“It is very rare for judges to award counterclaims” to tenants, said Susan Reif of the Georgia Legal Services Program. “What is different about the South Cobb case is the media kind of went in and documented the problems.”
The three apartment complexes are owned by Trinity Parkview, LLC, which represents a group of Canadian investors. The company and one of its partners are facing 84 charges brought by Cobb County over the condition of the buildings, and residents say those violations only cover the exterior. Inside the buildings, some say they live with rats, mold, leaks as well as broken heating and air conditioning.
Monica DeLancy, founder of the We Thrive in Riverside Renters Association, welcomed the judgments, as well as recent changes she hopes will bring relief to tenants. The management’s tone toward tenants has shifted, she said, and the landlords have promised to work with the county and residents.

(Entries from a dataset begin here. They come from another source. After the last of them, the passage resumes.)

According to ML-r²SCAN, B2Be9Ru3Sc6Yb4 [#191] has a relative change in magnetic moment per unit volumetric strain, (dM/M)/(dV/V) of 0.32.

According to ML-r²SCAN+U, CoCl2·4H2O [#14] has a net magnetic moment μ of 0.035 μB per atom.

At the ML-r²SCAN level, InPdScZn [#216] shows a density of electronic states at ε_F of 0.403 per eV per atom.

At the ML-r²SCAN+rVV10 level, GeNi3O5 [#61] shows a saturation magnetisation μ_0M_s of 0.001 T.

At the ML-GGA-PBEsol level, Cl2La3Se4 [#12] shows a Young's modulus E of 45.3 GPa.

According to ML-HSE, a Te vacancy (V_Te) in Ag2GeHgSe2Te2 [#5] (remark: further charges may be stable) has a trap depth E_c − E_t (0/−1) of 0.07 eV.

According to ML-r²SCAN, LaO3Rh [#63] has a V/N of 12.7 Å^3/atom.

According to ML-r²SCAN, CoLa6Si [#148] has a transverse wave speed c_T of 1.45 km s⁻¹.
formula  space group  case  functional  remark  E_vac − E_VBM [eV]
SrAg3GaSe4  Pnma  (013) surface, from the bulk band edges  ML-HSE06  -  5.52
Pb(CO3)2  R-3  (10-10) surface, from the bulk band edges  ML-r2SCAN  -  8.75
Al2CdS4  Fd-3m, No. 227  (100) slab, from the bulk band edges  ML-r2SCAN  -  6.52
CuSrSbOSe2  P21/m, No. 11  (001) slab, from the bulk band edges  ML-r2SCAN  -  5.09
Sn2Ti4Ge3O18  P1, No. 1  (001) slab, from the bulk band edges  ML-HSE06  -  8.56
W2CuAuO8  P-1, No. 2  (101) slab, from the bulk band edges  ML-HSE06  -  7.34
HgPN2  P21/c, No. 14  (011) slab, from the bulk band edges  ML-r2SCAN+rVV10  -  5.87
Pr2Pb2O7 pyrochlore  -  (100) slab, from the bulk band edges  ML-HSE06  4f levels left out  5.56
Rb2Fe(SeO4)2·6H2O  P21/c, No. 14  (010) slab, from the bulk band edges  ML-r2SCAN+U  -  4.90
BeOsKH7  P63mc, No. 186  (21-30) slab, from the bulk band edges  ML-HSE06  -  6.69
K3GaTe3  P21/c  (010) surface, from the bulk band edges  ML-HSE06  -  4.21
MoNi2Co8Al2Li2O21  F-43m, No. 216  (311) slab, from the bulk band edges  ML-r2SCAN+U  -  5.94
HgZn2Ca2Se5  P21/c, No. 14  (001) slab, from the bulk band edges  ML-r2SCAN+rVV10  -  5.68
InGe2SbTe6  R3  (01-18) surface, from the bulk band edges  ML-HSE06  -  5.30
CsYAc2Sb2Te2  R-3m  (10-17) surface, from the bulk band edges  ML-r2SCAN+rVV10  -  3.79
SnAg2GeO4  Pmn21, No. 31  (210) slab, from the bulk band edges  ML-HSE06  -  6.16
Neural-network predictions for possibly hypothetical materials.

With ML-r2SCAN, we obtain for Bi7Mg (Fm-3m) a rms Fermi velocity of 9.8 ×10⁵ m/s.
With ML-r2SCAN+rVV10 shifted to the HSE06 gap, we obtain for C9H13Ga (P-1) a Abbe number of 24.8.
Calculations on NaYSe2 (R-3m) with ML-r2SCAN+rVV10 and r2SCAN yield a highest polar longitudinal frequency of 247 cm-1.
Calculations on ZrAs (zirconium arsenide) (P63/mmc, No. 194) with ML-r2SCAN yield a Debye temperature of the mean phonon frequency of 335 K.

Estimates, from a fitted model

# ML-estimated bulk modulus [GPa]; ML-estimated highest phonon frequency [cm⁻¹]; ML-estimated volume per atom V₀ [Å³]; ML-estimated enthalpy of formation [eV per atom]
Fe₀.₉Mn₀.₁ is 142 311 12.0 0.00
Zn₃N is 86 452 13.7 0.02
Fe₃CoS₆ is 73 388 16.2 -0.55
GeClO is 16.2 793 21 -1.41
Pb₃As₂S₈ is 25.6 431 25 -0.31
ZnFe₆O₈ is 166 609 10.5 -1.59
FePdSb5.7Sn0.3 is 78 223 24 -0.18
Zr₀.₁Sc₀.₄₇F₃.₅₃ is 13.4 814 14.9 -2.37
AuBa₂ is 17.4 90.6 43 -0.52
Y₂Mg₂Sn is 53 246 26 -0.51
Al₄Pd is 107 368 16.3 -0.41
Ni0.04Mn0.96As0.968 is 39.3 249 16.9 -0.30
Al₂P₃H₅O₁₀ is 36.6 2421 10.8 -2.13
GaZnO₂ is 126 644 12.5 -1.93
K₂Pb(AlO₃)₂ [R3̄m] is 77 774 14.1 -2.36
Mg₀.₃₁Fe₀.₆₉Cr₂O₄ [Fd3̄m] is 191 697 10.4 -2.29
PrBr₂ is 21.3 190 33 -2.00
CaCeO₃ is 120 592 14.6 -3.56
Ti0.9Zr0.1 is 101 242 18.2 -0.05
BaFe₂N₂ is 99 615 15.2 -0.57
Sc₁₈In₆Re₆O₇ is 129 455 16.9 -1.46
TaHfRu is 205 239 17.6 -0.48
Ba₂ZnTeO₆ is 134 717 13.6 -2.36
B2MoO6 is 31.3 1477 11.9 -2.27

Surrogate-model predictions for possibly hypothetical materials:

ZrInAg3SnIr [Pm]; ML-DFT-r2SCAN; permittivity at 633 nm (ε2): 22
tetragonal CaPtRhTi2 [No. 119]; ML-DFT-r2SCAN; permittivity at 633 nm (ε2): 16
hexagonal Mo6Si2B [No. 189]; ML-DFT-r2SCAN; permittivity at 633 nm (ε2): 26
tetragonal ZrNbBi [No. 139]; ML-DFT-r2SCAN; permittivity at 633 nm (ε2): 21
LaRh2Bi2 [P-4]; ML-DFT-r2SCAN; permittivity at 633 nm (ε2): 16
VNi2Ir2 [C2/m]; ML-DFT-r2SCAN; permittivity at 633 nm (ε2): 43
tetragonal Sn4CoCu [No. 124]; ML-DFT-r2SCAN; permittivity at 633 nm (ε2): 32
cubic Nb3Ni20B6 [No. 225]; ML-DFT-r2SCAN; permittivity at 633 nm (ε2): 27
La2SnS5 [Pbam]; ML-r2SCAN+rVV10; permittivity at 633 nm (ε2): 4
orthorhombic MnNi2Bi [No. 53]; ML-r2SCAN+rVV10; permittivity at 633 nm (ε2): 21
tetragonal HfTe4 [No. 124]; ML-r2SCAN+rVV10; permittivity at 633 nm (ε2): 13
NiZnAs [Im-3m]; ML-DFT-r2SCAN; permittivity at 633 nm (ε2): 13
Estimates, from a fitted model

# ML-estimated melting point [K]; ML-estimated volume modulus [gigapascals]
orthorhombic rubidium beryllium chloride Rb2BeCl4 (space group Pnma, No. 62): 750 16.3
intermetallic In4Y: 1000 55
potassium hexachlorotantalate(V): 630 10.6
calcium antimonide CaSb: 1500 42.0
orthorhombic Li2CdGeSe4 (space group Pmn21, No. 31): 1000 40.5
Tm4RhH4: 1400 76
S2N2O: 350 10.5
sodium neodymium oxide NaNdO2: 2100 85
orthorhombic I5P (space group Cmc21, No. 36): 370 8.5
Ca3Te2O7: 1400 46.7
NbAl2: 2000 141
KCoP3F12: 500 18.2
TbHS2: 1200 56
lithium europium titanium selenide LiEuTi3Se8: 1300 56
intermetallic BaCd: 1000 21.9
Rh0.54Zn0.54Ge: 1100 125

# ML estimates for known or invented materials

[ML-r²SCAN+rVV10] ThMo2Ge2C (P4/mbm): formation enthalpy = -0.4 eV atom⁻¹
[ML-RPBE] (001) Hf3Pd2Si4 surface (C2/m): DFT-RPBE CO adsorption energy = -1.0 eV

Output of a DFT surrogate for real and hypothetical materials (not first-principles results)

When a calcium stannate/La0.5Bi0.5ScO3 heterostructure on a (001) SrTiO3 substrate is calculated with an ML model of a dielectric-dependent hybrid + spin-orbit coupling (remark: this method failed a lab check), the valence band lineup (CaSnO3 measured from La0.5Bi0.5ScO3) is -1.7 eV.
When β-AlGaO3/β-Al0.75In0.25GaO3 on β-Al0.75In0.5Ga0.75O3(010) is calculated with an ML model of a dielectric-dependent hybrid + spin-orbit coupling (remark: this method failed a lab check), the valence band lineup (β-AlGaO3 measured from β-Al0.75In0.25GaO3) is 0.0 eV.
We ran an ML model of a dielectric-dependent hybrid + spin-orbit coupling on CaZrO3/KTaO3 on SrSn0.5Ti0.5O3(001) (remark: this method failed a lab check) and found that its valence band lineup (CaZrO3 measured from KTaO3) is -0.2 eV.
When a K0.5Ag0.5TaO3/AgTa0.5Nb0.5O3 heterostructure on a (001) PbSn0.5Ti0.5O3 substrate is calculated with an ML model of a dielectric-dependent hybrid + spin-orbit coupling (remark: this method failed a lab check), the valence band lineup (K0.5Ag0.5TaO3 measured from AgTa0.5Nb0.5O3) is -0.5 eV.
When a SrSn0.75Ti0.25O3/K0.5Na0.5TaO3 heterostructure on a (001) YLuO3 substrate is calculated with an ML model of a dielectric-dependent hybrid + spin-orbit coupling (remark: this method failed a lab check), the valence band lineup (SrSn0.75Ti0.25O3 measured from K0.5Na0.5TaO3) is -0.3 eV.
We ran an ML model of a dielectric-dependent hybrid + spin-orbit coupling on a PbZr0.25Ge0.75O3/strontium stannate heterostructure on a (001) CaHfO3 substrate (remark: this method failed a lab check) and found that its valence band lineup (PbZr0.25Ge0.75O3 measured from SrSnO3) is 1.5 eV.
When β-Al0.75In0.25GaO3/β-Al0.5Ga1.5O3 on β-Al1.25In0.5Ga0.25O3(001) is calculated with an ML model of a dielectric-dependent hybrid + spin-orbit coupling (remark: this method failed a lab check), the valence band lineup (β-Al0.75In0.25GaO3 measured from β-Al0.5Ga1.5O3) is -0.1 eV.
We ran an ML model of a dielectric-dependent hybrid + spin-orbit coupling on a β-AlIn0.25Ga0.75O3/β-Al0.75In0.5Ga0.75O3 heterostructure on a (−201) β-Al0.75In0.5Ga0.75O3 substrate (remark: this method failed a lab check) and found that its valence band lineup (β-AlIn0.25Ga0.75O3 measured from β-Al0.75In0.5Ga0.75O3) is -0.3 eV.
We ran an ML model of a dielectric-dependent hybrid + spin-orbit coupling on β-AlLuO3/β-AlIn0.25Ga0.75O3 on β-In0.25Ga1.75O3(001) (remark: this method failed a lab check) and found that its valence band lineup (β-AlLuO3 measured from β-AlIn0.25Ga0.75O3) is 0.3 eV.
When a lanthanum indate/Ba0.5Sr0.5TiO3 heterostructure on a (001) LaScO3 substrate is calculated with an ML model of a dielectric-dependent hybrid + spin-orbit coupling (remark: this method failed a lab check), the valence band lineup (LaInO3 measured from Ba0.5Sr0.5TiO3) is -0.2 eV.
We ran an ML model of a dielectric-dependent hybrid + spin-orbit coupling on β-Al0.5In0.5GaO3/β-Al0.25In0.5Ga1.25O3 on β-Al1.25Ga0.75O3(010) (remark: this method failed a lab check) and found that its valence band lineup (β-Al0.5In0.5GaO3 measured from β-Al0.25In0.5Ga1.25O3) is 0.1 eV.
We ran an ML model of a dielectric-dependent hybrid + spin-orbit coupling on β-Al0.25In0.25Ga1.5O3/β-Al1.5Ga0.5O3 on β-Al0.5In0.25Ga1.25O3(001) (remark: this method failed a lab check) and found that its valence band lineup (β-Al0.25In0.25Ga1.5O3 measured from β-Al1.5Ga0.5O3) is 0.3 eV.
# Estimates from a network trained on simulations for materials that may not exist (not calculations)

With ML-r2SCAN+rVV10, we obtain for LiI (100) on an YScO3 (001) substrate (remark: this method failed a lab check) a separation work of 0.89 J/m².
Calculations on the a-SiO2/a-HfO2 heterostructure with a ternary oxide interlayer of 75 cation% Sm and 25 cation% Bi with ML-r²SCAN (remark: a learned potential made the glass; this method failed a lab check; the HfO2 is largely crystalline) yield a threshold voltage shift of -0.601 V.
Within ML-r2SCAN+rVV10, a La<sub>3</sub>TaO<sub>7</sub> (001)/Ba<sub>2</sub>ZnBi<sub>2</sub> (010) stack (remark: this method failed a lab check) is found to have a W<sub>sep</sub> of 0.9 J m-2.
Within ML-r2SCAN+rVV10 with HSE06 band edges, La (111)/CaWO<sub>4</sub> (001) is found to have a Schottky barrier Φ<sub>n</sub> of 0.8 eV.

{"formula": "TlDySe2", "sg": "#166", "case": "(0001) slab", "xc": "ML-r²SCAN+rVV10", "remark": "4f levels left out", "IP [eV]": 4.19}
A fitted model's guesses for materials that may not exist:

Formula & Space group & Case & Theory & VBM depth below vacuum [eV] \\
\hline
(10-14) KIrF6 surface & R-3 & from the bulk band edges & ML-DFT-r2SCAN & 7.5 \\
(111) cubic double perovskite Sr2AlNbO6 surface & - & from the bulk band edges & ML-DFT-HSE06 & 5.3 \\
(210) LiCdWF8 surface & I-4 & from the bulk band edges & ML-r²SCAN+U & 7.1 \\
C5H9NOS & P21/c & (011) surface, from the bulk band edges & ML-DFT-r2SCAN & 5.4 \\
(0001) Mn3TeO6 surface & R-3 & from the bulk band edges & ML-DFT-r2SCAN & 4.6 \\
RbNiI3 & P63/mmc & (11-20) surface, from the bulk band edges & ML-r²SCAN+U+rVV10 & 5.9 \\
(331) RaCl2 surface & Fm-3m & from the bulk band edges & ML-r²SCAN+rVV10 & 7.0 \\
Ba4GeSe5 & I4 & (100) surface, from the bulk band edges & ML-r²SCAN+rVV10 & 4.5 \\
(0001) MnPO3 surface & R-3 & from the bulk band edges & ML-DFT-HSE06 & 5.7 \\
(100) Rb2MoO3Se surface & C2/m & from the bulk band edges & ML-DFT-HSE06 & 4.8 \\
(001) scheelite-type GdVO4 surface & - & from the bulk band edges & ML-DFT-HSE06 & 8.4 \\
Cs6W2O9 & R3m & (11-20) surface, from the bulk band edges & ML-DFT-r2SCAN & 3.5 \\
Mg2WO5 & C2/c & (100) surface, from the bulk band edges & ML-DFT-r2SCAN & 6.6 \\
(10-14) ScCrF6 surface & R-3 & from the bulk band edges & ML-DFT-HSE06 & 10.1 \\
(10-14) Bi2Te2S surface & R-3m & from the bulk band edges & ML-DFT-HSE06 & 5.1 \\
Sr6InN5 & P63/mcm & (10-11) surface, from the bulk band edges & ML-DFT-HSE06 & 2.9 \\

“I believe that there’s going to be a plan of action in place,” DeLancy said. “The bigger issue is the cost of housing.”
DeLancy also led a group of residents to visit the capitol last week to meet lawmakers about proposed legislation that would make retaliatory evictions illegal.
Moment said if Georgia passes the bill, that would be a “major accomplishment.”
Although she no longer has to worry about immediate eviction, Moment doesn’t know how she’s going to collect her $15,000. Her daughter, who was awarded $10,000, still has not received any communication from the landlord or their attorney.
Carter Clayton, the attorney for the landlord, did not immediately respond to a request for comment. A hearing in the case against the landlord was scheduled for earlier this month, but the defendants have invoked their right to a trial by jury, a process that could take up to a year.